Hacker News new | ask | show | jobs
by s_gourichon 2163 days ago
> cannot take a bitstream compiled for one FPGA and program it to any other FPGA.

Like considering dumping memory content on a PC and reinject it on another with different RAM layout and devices and complaining the OS and programs can't continue running? Is that a sane expectation?

There are upstream formats targeting FPGAs that can be shared, although yes redoing place and route is slow.

Should manufacturers provide new formats closer to final form yet would allow binaries that can be adjusted, kind of like .a .so or even llvm?

Alternatively, would building whole images for many families of FPGA make sense? Feels like programs distributed as binaries for p OS variants times q hardware architectures, each producing a different binary... random example https://github.com/krallin/tini/releases/tag/v0.19.0 has 114 assets.

2 comments

> bitstream ... Is that a sane expectation?

No.
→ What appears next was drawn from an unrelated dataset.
0.9007], ["O", 0.7576, 0.7049, 0.7112], ["O", 0.8763, 0.1632, 0.7895], ["O", 0.7165, 0.3103, 0.7589], ["La", 0.4754, 0.3099, 0.6197], ["O", 0.5912, 0.3352, 0.8992], ["O", 0.3378, 0.6833, 0.9669], ["O", 0.8577, 0.6612, 0.5919], ["Sr", 0.1495, 0.4261, 0.8658], ["La", 0.5527, 0.7479, 0.8711], ["Sr", 0.0862, 0.9735, 0.7487], ["Sr", 0.7973, 0.5639, 0.7468], ["O", 0.1757, 0.3417, 0.9645], ["Sr", 0.4328, 0.8904, 0.6894], ["O", 0.3563, 0.3995, 0.6526], ["O", 0.5176, 0.9867, 0.9668], ["O", 0.037, 0.0218, 0.6564], ["La", 0.4779, 0.1327, 0.7418], ["O", 0.5279, 0.3428, 0.7046], ["O", 0.0286, 0.528, 0.59], ["O", 0.659, 0.8369, 0.5926], ["La", 0.0284, 0.7674, 0.8089], ["O", 0.0118, 0.9743, 0.8033], ["O", 0.6691, 0.3371, 0.9644], ["O", 0.9961, 0.0004, 0.5917], ["O", 0.509, 0.5019, 0.5917], ["La", 0.7157, 0.3187, 0.6851], ["O", 0.2154, 0.288, 0.8383], ["Sr", 0.9702, 0.7295, 0.6827], ["O", 0.102, 0.4362, 0.7683], ["Sr", 0.4816, 0.1199, 0.9327], ["La", 0.6287, 0.8087, 0.7386], ["O", 0.1882, 0.3461, 0.5905], ["O", 0.9786, 0.9751, 0.9653], ["O", 0.8401, 0.1646, 0.9665], ["La", 0.8619, 0.4579, 0.623], ["La", 0.8033, 0.5265, 0.8652], ["O", 0.0719, 0.6478, 0.6475], ["Sr", 0.1585, 0.1426, 0.9353], ["O", 0.3272, 0.149, 0.7736], ["La", 0.4053, 0.2908, 0.8668], ["La", 0.3353, 0.5407, 0.9321], ["Sr", 0.2513, 0.188, 0.6865], ["La", 0.9023, 0.2455, 0.7454], ["O", 0.3157, 0.1447, 0.5908], ["O", 0.6738, 0.8648, 0.6529], ["O", 0.0134, 0.5234, 0.9661], ["Sr", 0.4573, 0.6468, 0.6226], ["O", 0.5943, 0.2668, 0.8349], ["O", 0.3355, 0.1586, 0.9659], ["O", 0.8294, 0.67, 0.9668], ["O", 0.2315, 0.9567, 0.9144], ["Sr", 0.8331, 0.8131, 0.6239], ["La", 0.2204, 0.792, 0.612], ["La", 0.121, 0.4673, 0.682], ["O", 0.6659, 0.1036, 0.704], ["O", 0.2748, 0.0464, 0.8525], ["La", 0.6665, 0.5276, 0.9323], ["O", 0.6685, 0.3368, 0.5907], ["O", 0.2437, 0.7689, 0.804], ["Sr", 0.4064, 0.036, 0.8142], ["O", 0.5692, 0.5505, 0.8526], ["O", 0.8172, 0.5592, 0.8122], ["O", 0.3242, 0.6769, 0.5894], ["La", 0.2415, 0.8419, 0.8762], ["O", 0.8645, 0.0035, 0.7381], ["La", 0.6935, 0.1315, 0.8662], ["O", 0.5889, 0.6968, 0.9155], ["O", 0.0029, 0.761, 0.8573], ["O", 0.4756, 0.9229, 0.8567], ["La", 0.6336, 0.0262, 0.6242]]}, "structure_after_r2scan": {"lattice_angstrom": [[9.228, 5.328, 0.0], [-9.228, 5.328, 0.0], [0.0, 0.0, 49.18]], "sites_fractional": [["Si", 0.0025, 0.5015, 0.5572], ["Si", 0.1658, 0.8347, 0.5477], ["Si", 0.9986, 0.0016, 0.5585], ["Si", 0.1713, 0.3376, 0.5578], ["Si", 0.3359, 0.6683, 0.5566], ["Si", 0.3275, 0.164, 0.5581], ["Si", 0.503, 0.5007, 0.5586], ["Si", 0.666, 0.833, 0.5592], ["Si", 0.497, 0.9971, 0.5573], ["Si", 0.6669, 0.3323, 0.5577], ["Si", 0.8361, 0.6616, 0.5592], ["Si", 0.8356, 0.1682, 0.5593], ["C", 0.1679, 0.6678, 0.5433], ["C", 0.3334, 0.0018, 0.5436], ["C", 0.1648, 0.1667, 0.5448], ["C", 0.337, 0.5024, 0.5446], ["C", 0.5014, 0.8338, 0.5443], ["C", 0.4982, 0.3311, 0.5453], ["C", 0.6705, 0.6673, 0.546], ["C", 0.8325, 0.0002, 0.5455], ["C", 0.6666, 0.165, 0.5455], ["C", 0.8343, 0.4981, 0.5445], ["C", 0.9978, 0.8336, 0.5447], ["C", 0.0018, 0.3344, 0.5452], ["Si", 0.1668, 0.6659, 0.5048], ["Si", 0.3344, 0.0014, 0.505], ["Si", 0.1661, 0.1672, 0.5065], ["Si", 0.3347, 0.5004, 0.5064], ["Si", 0.5014, 0.8334, 0.5063], ["Si", 0.4993, 0.3333, 0.5068], ["Si", 0.6671, 0.6665, 0.5072], ["Si", 0.833, 0.0005, 0.507], ["Si", 0.6673, 0.1661, 0.5068], ["Si", 0.8325, 0.4989, 0.5064], ["Si", 0.9981, 0.8333, 0.5054], ["Si", 0.9995, 0.3326, 0.5067], ["C", 0.1667, 0.5, 0.4933], ["C", 0.3333, 0.8333, 0.4933], ["C", 0.1667, 1.0, 0.4933], ["C", 0.3333, 0.3333, 0.4933], ["C", 0.5, 0.6667, 0.4933], ["C", 0.5, 0.1667, 0.4933], ["C", 0.6667, 0.5, 0.4933], ["C", 0.8333, 0.8333, 0.4933], ["C", 0.6667, 1.0, 0.4933], ["C", 0.8333, 0.3333, 0.4933], ["C", 0.0, 0.6667, 0.4933], ["C", 0.0, 0.1667, 0.4933], ["Si", 0.1667, 0.5, 0.4548], ["Si", 0.3333, 0.8333, 0.4548], ["Si", 0.1667, 1.0, 0.4548], ["Si", 0.3333, 0.3333, 0.4548], ["Si", 0.5, 0.6667, 0.4548], ["Si", 0.5, 0.1667, 0.4548], ["Si", 0.6667, 0.5, 0.4548], ["Si", 0.8333, 0.8333, 0.4548], ["Si", 0.6667, 1.0, 0.4548], ["Si", 0.8333, 0.3333, 0.4548], ["Si", 0.0, 0.6667, 0.4548], ["Si", 0.0, 0.1667, 0.4548], ["C", 0.1667, 0.6667, 0.442], ["C", 0.3333, 0.0, 0.442], ["C", 0.1667, 0.1667, 0.442], ["C", 0.3333, 0.5, 0.442], ["C", 0.5, 0.8333, 0.442], ["C", 0.5, 0.3333, 0.442], ["C", 0.6667, 0.6667, 0.442], ["C", 0.8333, 0.0, 0.442], ["C", 0.6667, 0.1667, 0.442], ["C", 0.8333, 0.5, 0.442], ["C", 0.0, 0.8333, 0.442], ["C", 0.0, 0.3333, 0.442], ["Si", 0.1667, 0.6667, 0.4036], ["Si", 0.3333, 0.0, 0.4036], ["Si", 0.1667, 0.1667, 0.4036], ["Si", 0.3333, 0.5, 0.4036], ["Si", 0.5, 0.8333, 0.4036], ["Si", 0.5, 0.3333, 0.4036], ["Si", 0.6667, 0.6667, 0.4036], ["Si", 0.8333, 0.0, 0.4036], ["Si", 0.6667, 0.1667, 0.4036], ["Si", 0.8333, 0.5, 0.4036], ["Si", 0.0, 0.8333, 0.4036], ["Si", 0.0, 0.3333, 0.4036], ["C", 1.0, 0.5, 0.3909], ["C", 0.1667, 0.8333, 0.3909], ["C", 0.0, 0.0, 0.3909], ["C", 0.1667, 0.3333, 0.3909], ["C", 0.3333, 0.6667, 0.3909], ["C", 0.3333, 0.1667, 0.3909], ["C", 0.5, 0.5, 0.3909], ["C", 0.6667, 0.8333, 0.3909], ["C", 0.5, 1.0, 0.3909], ["C", 0.6667, 0.3333, 0.3909], ["C", 0.8333, 0.6667, 0.3909], ["C", 0.8333, 0.1667, 0.3909], ["Si", 1.0, 0.5, 0.3524], ["Si", 0.1667, 0.8333, 0.3524], ["Si", 0.0, 0.0, 0.3524], ["Si", 0.1667, 0.3333, 0.3524], ["Si", 0.3333, 0.6667, 0.3524], ["Si", 0.3333, 0.1667, 0.3524], ["Si", 0.5, 0.5, 0.3524], ["Si", 0.6667, 0.8333, 0.3524], ["Si", 0.5, 1.0, 0.3524], ["Si", 0.6667, 0.3333, 0.3524], ["Si", 0.8333, 0.6667, 0.3524], ["Si", 0.8333, 0.1667, 0.3524], ["C", 0.1667, 0.6667, 0.3396], ["C", 0.3333, 0.0, 0.3396], ["C", 0.1667, 0.1667, 0.3396], ["C", 0.3333, 0.5, 0.3396], ["C", 0.5, 0.8333, 0.3396], ["C", 0.5, 0.3333, 0.3396], ["C", 0.6667, 0.6667, 0.3396], ["C", 0.8333,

Bitstream formats are not in any way compatible across devices. Because timing is a factor, even if you had the same physical layout of LUTs and routing, it's unlikely that your design would work.

(From parent)

> use that bitstream for any other device in the same device family

Not at the bitstream level. However, you can take a place&routed chunk of logic and treat it as a unit. You can replicate it (without repeating P&R), move it around, copy it onto other devices in the same family. This is super useful as most FPGA applications have large repeating structures, but P&R doesn't know that it's a factorable unit. It'll repeat P&R for each instance and you'll get unpredictable timing characteristics.

> Should manufacturers provide new formats closer to final form yet would allow binaries that can be adjusted, kind of like .a .so or even llvm?
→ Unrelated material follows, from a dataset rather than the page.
against measurements at 300 K. For 11 impurities that give few free carriers, r²SCAN's added thermal resistivity is typically off by a factor of 1.6, either way, where the mark was 1.5. The worst is off by 2.8, and the conductivity itself typically by 16%. Of 21 pairs of their samples that differ clearly, 16 are in the right order. A twelfth impurity gave no result. It's much worse for dopants that give free carriers. For five in Si, 3C-SiC and GaN, the measured added resistivity is typically four times r²SCAN's, and can be far more, probably because the carriers' own scattering is left out. So these values aren't those of a crystal with that many free carriers. The change in the force constants is cut off beyond the nearest atoms, in every method alike. Against r²SCAN's own forces for a frozen sound wave, on ten dopants, that put the bonds' part of the scattering off by about 10% in the middle of the acoustic band, and by a typical factor of 1.5 (2.7 at worst) at the lowest frequencies tested, either way. Against published calculations of 12 defects, r²SCAN's added resistivity is within 35% for nine. For three shallow dopants it's about two to five times smaller than theirs, which we haven't explained."}, "results": {"r²SCAN": {"mean_conductivity_at_300_K_without_free_carriers_W_per_m_K": {"pure": 106, "1e17 per cm³": 106, "1e18 per cm³": 105, "1e19 per cm³": 98.8, "1e20 per cm³": 71.5, "1e21 per cm³": 34.7}, "defects_per_cm3_that_lower_it_by": {"a tenth": 1.6e+19, "half": 3e+20}, "with_1e20_defects_per_cm3": {"fall_at_300_K_percent": 32, "added_thermal_resistivity_at_300_K_m_K_per_kW": 4.5, "conductivity_at_300_K_with_part_of_the_scattering_W_per_m_K": {"the change of mass alone": 90.5, "the change of the bonds alone": 76.6}, "other_conductivities_W_per_m_K": {"at 200 K": {"pure": 192, "with_defects": 113}, "at 400 K": {"pure": 72.7, "with_defects": 53.4}, "at 600 K": {"pure": 43.6, "with_defects": 35.4}, "with boundaries that limit free paths to 20 nm, at 300 K": {"pure": 14.5, "with_defects": 11.4}, "with boundaries that limit free paths to 100 nm, at 300 K": {"pure": 37.4, "with_defects": 25.1}, "with boundaries that limit free paths to 1000 nm, at 300 K": {"pure": 76.1, "with_defects": 48.2}}, "below_which_half_of_the_heat_is_carried_by_relaxation_times_at_300_K": {"frequency_THz": {"pure": 3.4, "with_defects": 2.5}, "free_path_nm": {"pure": 190, "with_defects": 350}}, "mean_scattering_rates_of_phonons_at_300_K_per_ns": {"1 THz": {"by_the_defects": 0.035, "by_their_mass_alone": 0.016, "by_their_bonds_alone": 0.018, "in_the_pure_crystal": 2.7}, "1.5 THz": {"by_the_defects": 0.21, "by_their_mass_alone": 0.083, "by_their_bonds_alone": 0.12, "in_the_pure_crystal": 5.4}, "2 THz": {"by_the_defects": 0.86, "by_their_mass_alone": 0.28, "by_their_bonds_alone": 0.53, "in_the_pure_crystal": 6.8}, "3 THz": {"by_the_defects": 6.9, "by_their_mass_alone": 1.8, "by_their_bonds_alone": 5.0, "in_the_pure_crystal": 25}, "4 THz": {"by_the_defects": 35, "by_their_mass_alone": 8.2, "by_their_bonds_alone": 28, "in_the_pure_crystal": 40}, "6 THz": {"by_the_defects": 130, "by_their_mass_alone": 24, "by_their_bonds_alone": 110, "in_the_pure_crystal": 56}}}, "resonance": {"frequency_THz": 6.6}, "the_guest's_neighbours": [{"to": "4 Al", "distance_Å": 2.0, "stretching_constant_eV_per_Å2": 7.5}], "P's_neighbours_in_the_pure_crystal": [{"to": "4 Al", "distance_Å": 2.37, "stretching_constant_eV_per_Å2": 6.3}], "principal_stiffnesses_against_moving_that_atom_alone_eV_per_Å2": {"C": [16.0, 16.0, 16.0], "P in the pure crystal": [12.5, 12.5, 12.5]}}, "HSE06": {"mean_conductivity_at_300_K_without_free_carriers_W_per_m_K": {"pure": 105, "1e17 per cm³": 105, "1e18 per cm³": 105, "1e19 per cm³": 98.4, "1e20 per cm³": 71.6, "1e21 per cm³": 34.7}, "defects_per_cm3_that_lower_it_by": {"a tenth": 1.7e+19, "half": 3.1e+20}, "with_1e20_defects_per_cm3": {"fall_at_300_K_percent": 32, "added_thermal_resistivity_at_300_K_m_K_per_kW": 4.5, "conductivity_at_300_K_with_part_of_the_scattering_W_per_m_K": {"the change of mass alone": 90.5, "the change of the bonds alone": 76.7}, "other_conductivities_W_per_m_K": {"at 200 K": {"pure": 191, "with_defects": 113}, "at 400 K": {"pure": 72.1, "with_defects": 53.3}, "at 600 K": {"pure": 43.6, "with_defects": 35.5}, "with boundaries that limit free paths to 20 nm, at 300 K": {"pure": 14.3, "with_defects": 11.2}, "with boundaries that limit free paths to 100 nm, at 300 K": {"pure": 36.6, "with_defects": 24.5}, "with boundaries that limit free paths to 1000 nm, at 300 K": {"pure": 74.8, "with_defects": 47.6}}, "below_which_half_of_the_heat_is_carried_by_relaxation_times_at_300_K": {"frequency_THz": {"pure": 3.3, "with_defects": 2.4}, "free_path_nm": {"pure": 210, "with_defects": 400}}, "mean_scattering_rates_of_phonons_at_300_K_per_ns": {"1 THz": {"by_the_defects": 0.035, "by_their_mass_alone": 0.016, "by_their_bonds_alone": 0.018, "in_the_pure_crystal": 2.6}, "1.5 THz": {"by_the_defects": 0.22, "by_their_mass_alone": 0.085, "by_their_bonds_alone": 0.12, "in_the_pure_crystal": 5.3}, "2 THz": {"by_the_defects": 0.87, "by_their_mass_alone": 0.28, "by_their_bonds_alone": 0.55, "in_the_pure_crystal": 6.7}, "3 THz": {"by_the_defects": 7.2, "by_their_mass_alone": 1.8, "by_their_bonds_alone": 5.3, "in_the_pure_crystal": 25}, "4 THz": {"by_the_defects": 36, "by_their_mass_alone": 8.5, "by_their_bonds_alone": 29, "in_the_pure_crystal": 43}, "6 THz": {"by_the_defects": 130, "by_their_mass_alone": 25, "by_their_bonds_alone": 120, "in_the_pure_crystal": 55}}}, "resonance": {"frequency_THz": 6.5}, "the_guest's_neighbours": [{"to": "4 Al", "distance_Å": 2.01, "stretching_constant_eV_per_Å2": 7.2}], "P's_neighbours_in_the_pure_crystal": [{"to": "4 Al", "distance_Å": 2.37, "stretching_constant_eV_per_Å2": 6.5}], "principal_stiffnesses_against_moving_that_atom_alone_eV_per_Å2": {"C": [16.2, 16.2, 16.2], "P in the pure crystal": [12.7, 12.7, 12.7]}}, "PBEsol": {"mean_conductivity_at_300_K_without_free_carriers_W_per_m_K": {"pure": 82.7, "1e17 per cm³": 82.6, "1e18 per cm³": 82.2, "1e19 per cm³": 78.7, "1e20 per cm³": 60.2, "1e21 per cm³": 29.9}, "defects_per_cm3_that_lower_it_by": {"a tenth": 2.4e+19, "half": 4e+20}, "with_1e20_defects_per_cm3": {"fall_at_300_K_percent": 27, "added_thermal_resistivity_at_300_K_m_K_per_kW": 4.5, "conductivity_at_300_K_with_part_of_the_scattering_W_per_m_K": {"the change of mass alone": 74.1, "the change of the bonds alone": 64.2}, "other_conductivities_W_per_m_K": {"at 200 K": {"pure": 150, "with_defects": 95.6}, "at 400 K": {"pure": 56.5, "with_defects": 44.3}, "at 600 K": {"pure": 33.9, "with_defects": 28.9}, "with boundaries that limit free paths to 20 nm, at 300 K": {"pure": 12.0, "with_defects": 9.57}, "with boundaries that limit free paths to 100 nm, at 300 K": {"pure": 28.5, "with_defects": 20.2}, "with boundaries that limit free paths to 1000 nm, at 300 K": {"pure": 57.0, "with_defects": 39.3}}, "below_which_half_of_the_heat_is_carried_by_relaxation_times_at_300_K": {"frequency_THz": {"pure": 2.7, "with_defects": 2.2}, "free_path_nm": {"pure": 290, "with_defects": 400}}, "mean_scattering_rates_of_phonons_at_300_K_per_ns": {"1 THz": {"by_the_defects": 0.049, "by_their_mass_alone": 0.02, "by_their_bonds_alone": 0.027, "in_the_pure_crystal": 3.0}, "1.5 THz": {"by_the_defects": 0.32, "by_their_mass_alone": 0.11, "by_their_bonds_alone": 0.19, "in_the_pure_crystal": 5.9}, "2 THz": {"by_the_defects": 1.4, "by_their_mass_alone": 0.37, "by_their_bonds_alone": 0.9, "in_the_pure_crystal": 7.6}, "3 THz": {"by_the_defects": 14, "by_their_mass_alone": 3.0, "by_their_bonds_alone": 11, "in_the_pure_crystal": 37}, "4 THz": {"by_the_defects": 63, "by_their_mass_alone": 13, "by_their_bonds_alone": 57, "in_the_pure_crystal": 71}, "6 THz": {"by_the_defects": 180, "by_their_mass_alone": 34, "by_their_bonds_alone": 150, "in_the_pure_crystal": 87}}}, "resonance": {"frequency_THz": 6.1}, "the_guest's_neighbours": [{"to": "4 Al", "distance_Å": 2.01, "stretching_constant_eV_per_Å2": 7.3}], "P's_neighbours_in_the_pure_crystal": [{"to": "4 Al", "distance_Å": 2.37, "stretching_constant_eV_per_Å2": 6.3}], "principal_stiffnesses_against_moving_that_atom_alone_eV_per_Å2": {"C": [15.5, 15.5, 15.5], "P in the pure crystal": [11.8, 11.8, 11.8]}}}, "agreement": "At 300 K, 1e20 of these defects per cm³ lower the mean conductivity by 32% in r²SCAN, 32% in HSE06 and 27% in PBEsol. So the methods agree closely on the added resistivity, whose largest value is 1.01 times the smallest. Beside that of the P that it replaces, the guest's mean stiffness is 28% higher in r²SCAN, 28% higher in HSE06 and 32% higher in PBEsol. In every method the change of the bonds alone scatters more than that of mass. In every method there is a resonance.", "structure": {"host": {"cell_in_Å": {"r²SCAN": {"a": 5.473}, "HSE06": {"a": 5.47}, "PBEsol": {"a": 5.471}}, "sites_in_r²SCAN": [["Al", "4a", 0.0, 0.0, 0.0], ["P", "4c", 0.25, 0.25, 0.25]], "starting_structure": "a measured one from the Crystallography Open Database"}, "the_guest's_place_in_r²SCAN_as_fractions_of_the_cell": [0.25, 0.25, 0.25], "nearby_atoms_in_r²SCAN_in_Å_from_the_guest_with_x_along_a_and_y_in_the_plane_of_a_and_b": [["C", 0.0, 0.0, 0.0], ["Al", -1.16, -1.16, -1.16], ["Al", 1.16, 1.16, -1.16], ["Al", 1.16, -1.16, 1.16], ["Al", -1.16, 1.16, 1.16], ["P", 2.67, 2.67, -0.02], ["P", -2.67, -2.67, -0.02], ["P", -2.67, -0.02, -2.68], ["P", 0.02, 2.67, -2.67], ["P", 2.68, -0.02, 2.67], ["P", 0.02, -2.67, 2.67], ["P", 2.68, -2.67, 0.02], ["P", -0.02, -2.67, -2.68], ["P", 2.67, 0.02, -2.67], ["P", -2.67, 2.68, 0.02], ["P", -2.67, 0.02, 2.67], ["P", -0.02, 2.68, 2.67]]}, "notes": {"on all the methods": ["These values are for this defect alone, spread at random, with no clusters or precipitates. The higher concentrations may be far more than the crystal can dissolve.", "A charged defect comes with free carriers or with other defects that balance its charge, and their own scattering is left out, as is any heat that carriers conduct. For a shallow dopant, the free carriers can scatter more than the dopant does.", "The charge's pull on the ions is included only within the supercell. In 16 tests in r²SCAN, carrying it on to 11 Å by Coulomb's law typically raised the added resistivity by about 10% (from −4 to +21%), so it's probably a little low here, unless other charges screen that pull. The rates at the lowest frequencies typically rose by half, and at most nearly threefold, while some others fell. So a weak peak in the rates can come from that cut-off.", "Spin–orbit coupling is left out.", "In r²SCAN, the added resistivity at 1e20 per cm³ changes by 0.37% on the coarser mesh of wavevectors, by relaxation times.", "The pure crystal's own force constants and scattering rates were calculated once beforehand, in 80 core-hours, which the runs below leave out.", "VASP prints its BRMIX warning once in a charged cell's first, rough run, since that starts from neutral atoms' density. That one is harmless."]}, "run_times": ["r²SCAN relaxation in VASP, 2 runs (64 to 216 atoms): 456 to 606 s each on 32 vCPUs (Intel Xeon).", "r²SCAN relaxation in VASP (64 atoms): 54 s on 16 vCPUs (AMD EPYC).", "r²SCAN force constants in VASP (64 atoms): 479 s on 16 vCPUs (AMD EPYC).", "the change in the force constants, and the supercell's stability, 4 runs: 1 to 2 s each on 4 vCPUs (AMD EPYC, Intel Xeon).", "r²SCAN force constants in VASP, 3 runs (216 atoms): 1,215 to 1,958 s each on 32 vCPUs (AMD EPYC, Intel Xeon).", "the T-matrix, and the Boltzmann equation in phono3py, 3 runs: 335 to 351 s each on 16 vCPUs (AMD EPYC, Intel Xeon).", "HSE06 relaxation in VASP (64 atoms): 165 s on 16 vCPUs (AMD EPYC).", "HSE06 force constants in VASP (64 atoms): 1,318 s on 16 vCPUs (AMD EPYC).", "PBEsol relaxation in VASP (64 atoms): 41 s on 16 vCPUs (AMD EPYC).", "PBEsol force constants in VASP (64 atoms): 257 s on 16 vCPUs (AMD EPYC)."]}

> would building whole images for many families of FPGA make sense

You can license libraries that are a P&R'd blob and drop them into your design. There's no easy way to make this generalizable across devices without shipping the original RTL, and conversion from RTL->bitstream is where most of the pain lies.

> Like considering dumping memory content on a PC and reinject it on another with different RAM layout and devices and complaining the OS and programs can't continue running? Is that a sane expectation?

Even worse; it's more like that plus extracting the raw microarchitectural state of a CPU, serializing it in a somewhat arbitrary way, trying to shove that blob into a different CPU and still expecting everything to continue running.

I'm not necessarily complaining, just pointing out this significant difference WRT software programs running on CPUs.

> There are upstream formats targeting FPGAs that can be shared, although yes redoing place and route is slow.

Can you show me an example? I'd like to see this. You do not mean FPGA overlays, correct?

> Should manufacturers provide new formats closer to final form yet would allow binaries that can be adjusted, kind of like .a .so or even llvm?

Like you say, at the very least you will need to re-do place and route. But actually the problem is much worse than this. Different FPGAs have different physical resources. Not just differing amounts of logic area, but different amounts of block RAM, different DSP blocks and in varying numbers, high-speed transceivers, etc. This necessitates making different design trade-offs. Simply shoehorning the same design into different FPGAs, even if it were kind of possible, will not work well.

> Alternatively, would building whole images for many families of FPGA make sense?

Currently I think that's the only real option. But the extreme overhead, duplication of effort and maintenance burden make it very unattractive.

My napkin sketch is some sort of generalized array of partial reconfiguration regions with standardized resources in each region. Accelerator applications can distribute versions targeting different numbers of regions (e.g. one version for FPGAs supporting up to 8 regions, one for FPGAs supporting up to 16 regions, etc.). The FPGA gets loaded with a bitstream supporting a PCIe endpoint and management engine, and some sort of crossbar between regions. At accelerator load time, previously mapped, placed, and routed logical regions used in the application are placed onto actual partial reconfiguration regions and connections between regions are routed appropriately. The idea is to pre-compute as much of the work as possible, leaving a lower dimension problem to solve for final implementation. Timing closure and clock management are left as exercises for the reader :P.

> Can you show me an example? I'd like to see this. You do not mean FPGA overlays, correct?

Some of the coolest work to come out of the Chisel project is their intermediate representation FIRRTL.